Sensing Like the Heart

Feel your heart. Stop, pause for a moment and see if you can sense the rhythmic beating of your heart. It is an amazing organ because it is in constant movement, so flexible and mobile that the moment you say “there, now it is contracting” it has actually already started expanding, and by the time you say it is relaxing it has again started squeezing. The heart creates an tremendous organic activity—it is not so much a pump as a physiologic archetype of balance—faithfully and continuously working through our whole lifetime, steady, steady, steady (can you imagine carrying out the same activity for 70, 80, 90 years?), yet simultaneously so dynamic that it never really rests. Because of these dueling activities it is hard to capture the essence of the heart in a single work or image; there are too many aspects.

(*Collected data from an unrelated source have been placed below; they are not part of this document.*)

ML-HSE predicts that PtAl$_{5}$Y$_{3}$K$_{2}$S$_{14}$(112) in Cmcm, no. 63 (from the bulk band edges) has an ionization energy of 5.97 eV.
ML-r²SCAN+rVV10 gives C$_{8}$H$_{18}$N$_{3}$S$_{3}$V in P2$_{1}$, no. 4 an average electron effective mass of 19.2 m0.
ML-r²SCAN predicts that a-Ti$_{0.75}$Si$_{0.25}$ (remark: a learned potential made the glass) has a DC dielectric constant of 17.7.
ML-r²SCAN+rVV10 with HSE06 band edges gives the 1L HfSe$_{2}$/V(110) interface (remark: this method failed a lab check) a Schottky barrier Φ$_{n}$ of 0.27 eV.
ML-r²SCAN+rVV10 with HSE06 band edges predicts that a NaBr(110) [Fm$\bar{3}$m]/SrHfO$_{3}$(001) [Pnma] heterostructure has a valence band lineup (NaBr measured from SrHfO$_{3}$) of -0.34 eV.
ML-r²SCAN predicts that TiHf$_{2}$P(010) in Cmmm, no. 65 has a γ$_{surf}$ of 2.09 J/m2.
ML-r²SCAN+rVV10 with HSE06 band edges predicts that a GaN(110) [F$\bar{4}$3m]/Cs$_{2}$O(0001) [R$\bar{3}$m] heterostructure has a valence band lineup (GaN measured from Cs$_{2}$O) of -2.25 eV.
ML-HSE predicts that InNbTa$_{2}$LiCl$_{9}$ in P$\bar{1}$, no. 2 has a predicted bandgap of 1.44 eV.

The description of a “harmonious paradox” might come close. But even that is not quite right. Better, perhaps, would be “the possibility to hold opposite activities (like contraction and expansion) so intimately and flexibly that you are aware of both, can fully engage in both, but are not limited or unduly committed to any single side.” That kind of sophisticated “heart” activity carries over into other realms besides our circulation. As human beings we similarly work to create the same kind of balance in our social and emotional life, to find ways to fully participate in an activity, yet still be able to watch ourselves in it so that we can adjust as needed and stay responsive. This requires us to alternatively be both inside, and in a way, outside of ourselves.

Consciously working to create that dual space gives us greater insight and flexibility. It mirrors and also nourishes our physical heart function. Such balancing can be practiced through meditation. One possible description of a method for creating this space has been given by Rudolf Steiner, a method which asks us to be both in our lives and observant of our lives. It involves a process of looking back at our experiences and interactions (one of many variations of review exercises described by Rudolf Steiner as a “Rückschau,” a looking back):

A really selfless review of our life consists, comprehensively, of all kinds of things that do not require us to gaze selfishly at our own navel but to extend our view to the figures who approached us at some point in our lives. If we attend very lovingly to what has come towards us, we will often see that what we had an antipathy towards at a certain time no longer evokes our antipathy once enough time has passed, for we see the inner connection. It may have been very useful or beneficial to us to have had an antagonistic contact with a particular person. Sometimes we benefit more from the negative thing that someone does to us than from being nurtured or supported. It would be very useful for people to regularly undertake this kind of selfless review of life; and to imbue their lives with the conviction springing from this self-reflection that really they have very little cause to be so preoccupied with themselves! How much richer my life will be if I let my gaze turn to this or that person who entered this life of mine…[1]

The exercise asks us to remember a situation in which we felt antipathy, and then work to see the positive that came out of the interaction, which builds interest and appreciation. This activity trains us to be better able to hold both sides of an experience (even if we are initially doing it after the fact). For as we build the capacity to feel antipathy, then interest and appreciation, again antipathy, again interest and appreciation, we begin to bridge them. It becomes possible that in a moment of antipathy we are able to lift our consciousness to meet the good that is already coming through. This allows us to hold and appreciate both sides of the experience.
That is something of the work of the heart.

Dr. Blanning

[1] From Strengthening the Will: the 'Review Exercises.' Rudolf Steiner. Rudolf Steiner Press. This quotation from December 7, 1918.